Vacation Like a Beach Boy

Tides have come and gone since the Beach Boys formed in 1961. But Brian Wilson, architect of the band’s signature sound, endures. So crank up “California Girls” (50 years old in 2015) and explore the Pacific coastal stretch from Los Angeles to Del Mar in the barefoot steps of the quintessential boys of summer.

> Surfin’ Safari

Some of North America’s best waves roll at Trestles, part of San Onofre State Beach, in San Clemente. Some call it “the Yosemite of surfing.” You have to walk a mile to get there. Park on Cristianitos Road and follow the trail to the water’s edge. And cast a glance up the hill. There on Calle Isabella stands Richard Nixon’s old Western White House, now privately owned.
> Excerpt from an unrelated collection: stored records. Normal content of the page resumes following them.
First-principles data

a-InGaZnO$_4$ with OH coverage of 6.9 nm⁻², O atom (in MoO2; bonded to Mo; accepting an H bond from O; one of 2 alike) of the adsorbed product of the step O-H* + O-MoO2Cl* → (O)2MoO2* + HCl (earlier: MoO2Cl2 binds at O-H and loses Cl as HCl), adsorbed at an areal density of 0.86/nm² by r2SCAN ΔSCF on r2SCAN+rVV10 geometries (remark: its lab check passed, but had no case like this; one small patch, and a learned potential made the glass; the surface is metastable, as it has a lower form; the product may have lower forms) -> O 1s binding energy (referenced to the vacuum level of the adsorbate-free surface, calibrated to one measured line) 535.32 eV, O 1s chemical shift referenced to the substrate's own O 1s line 0.77 eV, ΔBE_initial(O 1s) vs. substrate peak 0.52 eV, O 1s final-state shift vs. the substrate line 0.25 eV
fluorinated m-HfO$_2$(-111) at a coverage of 18.3 F atoms nm⁻², surface O atom (bonded to 2 Hf; 3.6 Å below the adsorbate-free surface's top heavy atom) beside intact adsorbed SiMe2(NMe2)2, adsorbed at an areal density of 0.76/nm² by HSE06 ΔSCF on r2SCAN+rVV10 geometries (remark: its lab check passed, but had no case like this; the surface is metastable, as it has a lower form; a bond of the surface opens) -> O 1s binding energy (referenced to the vacuum level of the adsorbate-free surface, calibrated to one measured line) 536.91 eV, O 1s chemical shift referenced to the substrate's own O 1s line -1.04 eV
a-SiO$_2$ with OH coverage of 4.1 nm⁻², surface O atom (bonded to Si, and to Hf of the adsorbate; 0.5 Å below the adsorbate-free surface's top heavy atom; one of 2 alike) beside the adsorbed product of the step O-H* + O-HfI3* → (O)2HfI2* + HI (earlier: HfI4 binds at O-H and loses I as HI), adsorbed at an areal density of 0.69/nm² by HSE06 ΔSCF on r2SCAN+rVV10 geometries (remark: its lab check passed, but had no case like this; one small patch, and a learned potential made the glass; the surface is metastable, as it has a lower form; the product may have lower forms) -> O 1s binding energy (referenced to the vacuum level of the adsorbate-free surface, calibrated to one measured line) 537.46 eV, O 1s chemical shift referenced to the substrate's own O 1s line -0.71 eV
bare α-Al2O3(0001), surface O atom (bonded to 4 Al; level with the adsorbate-free surface's top heavy atom) beside reacted NF3 (split into NO (with O from the slab, with no bond to the surface) and 3 × F (on Al)), coverage 0.73 per nm² by HSE06 ΔSCF on r2SCAN+rVV10 geometries (remark: its lab check passed, but had no case like this; other products may be lower) -> O 1s binding energy (referenced to the vacuum level of the adsorbate-free surface, calibrated to one measured line) 536.63 eV, O 1s chemical shift referenced to the substrate's own O 1s line 1.39 eV
Mo(110) with one threefold-site O atom per two top-layer Mo atoms (2×1 periodicity), O atom (bonded to Ru, and to 3 Mo of the surface; one of 3 alike) of intact adsorbed RuO4, adsorbed at an areal density of 0.89/nm² by RPBE ΔSCF on r2SCAN+rVV10 geometries (remark: its lab check passed, but had no case like this; partly dissociated, with a bond stretched by over 18%; at best metastable, as a reacted form is lower; a bond of the surface opens) -> O 1s core-level binding energy (CLBE, Fermi-level reference, aligned to one measured peak) 530.65 eV
bare Ru(0001), O atom (in C8H10ORu; bonded to C, and to Ru of the surface) of reacted RuCpEt(CO)2 (split into C8H10ORu (on Ru) and CO (on Ru)), coverage 0.99 per nm² by RPBE ΔSCF on r2SCAN+rVV10 geometries (remark: its lab check passed, but had no case like this; other products may be lower) -> O 1s core-level binding energy (CLBE, Fermi-level reference, aligned to one measured peak) 531.34 eV
hydroxylated (-111) surface of monoclinic ZrO$_2$ with 4.5 bridging OH groups per nm², O atom (in C2H3O2; bonded to C, and to Zr of the surface) of reacted acetic acid (split into C2H3O2 (on Zr) and H (on O)), adsorbed at an areal density of 0.75/nm² by PBEsol ΔSCF on r2SCAN+rVV10 geometries (remark: its lab check passed, but had no case like this; other products may be lower) -> O 1s binding energy (referenced to the vacuum level of the adsorbate-free surface, calibrated to one measured line) 536.47 eV, O 1s chemical shift referenced to the substrate's own O 1s line 1.65 eV
bare bixbyite In2O3(111), surface O atom (bonded to 4 In; 1.8 Å below the surface's top heavy atom; one of 12 alike) by PBEsol ΔSCF on r2SCAN+rVV10 geometries -> binding energy E$_b$ of the oxygen 1s level with respect to the vacuum level on a scale anchored to one measured peak 534.98 eV, O 1s chemical shift referenced to the substrate's own O 1s line -0.13 eV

Meanwhile, at the southern tip of Newport Beach’s Balboa Peninsula, the Wedge looms. It may be the most loved and feared bodysurfing spot in California—a quick, steep ride that often ends with a slam to the sand.

> Fun, Fun, Fun

Del Mar earned a shout-out in “Surfin’ USA,” but this is one beach town that grew up and got rich. The city shows off a neo-Tudor architectural theme and hosts two long-standing rituals: the San Diego County Fair (June-July) and the horse-racing season (July-September).

In Laguna Beach, you can’t turn your skateboard without bumping into another artsy summer festival. The Sawdust Art Festival erects a three-acre arts-and-crafts village with sawdust paths (July-August).

The Pageant of the Masters (July-August) features tableaux vivants re-creating famed artworks, from Leonardo da Vinci’s “Last Supper” to 19th-century Parisian burlesque posters.

> I Get Around

Redondo, Hermosa, and Manhattan Beaches—each with its own pier—are all connected by the Strand bike path. Find bikes for rent at Hermosa Cyclery.

At the end of the Manhattan Beach pier, the Roundhouse Aquarium displays sea stars and eels. Two blocks inland, cones and frozen bananas await at Manhattan Beach Creamery.

Huntington Beach is full of beach style and history. On Main Street, a bronze statue of surfing pioneer Duke Kahanamoku stands in front of Huntington Surf & Sport shop. The Duke would agree with Vince Ray, of the Hermosa Beach Chevron Surf Camp, who says, “Timing the wave—when to get on it—is the hardest thing to teach,” but “you get a magical feeling when that wave pushes you.”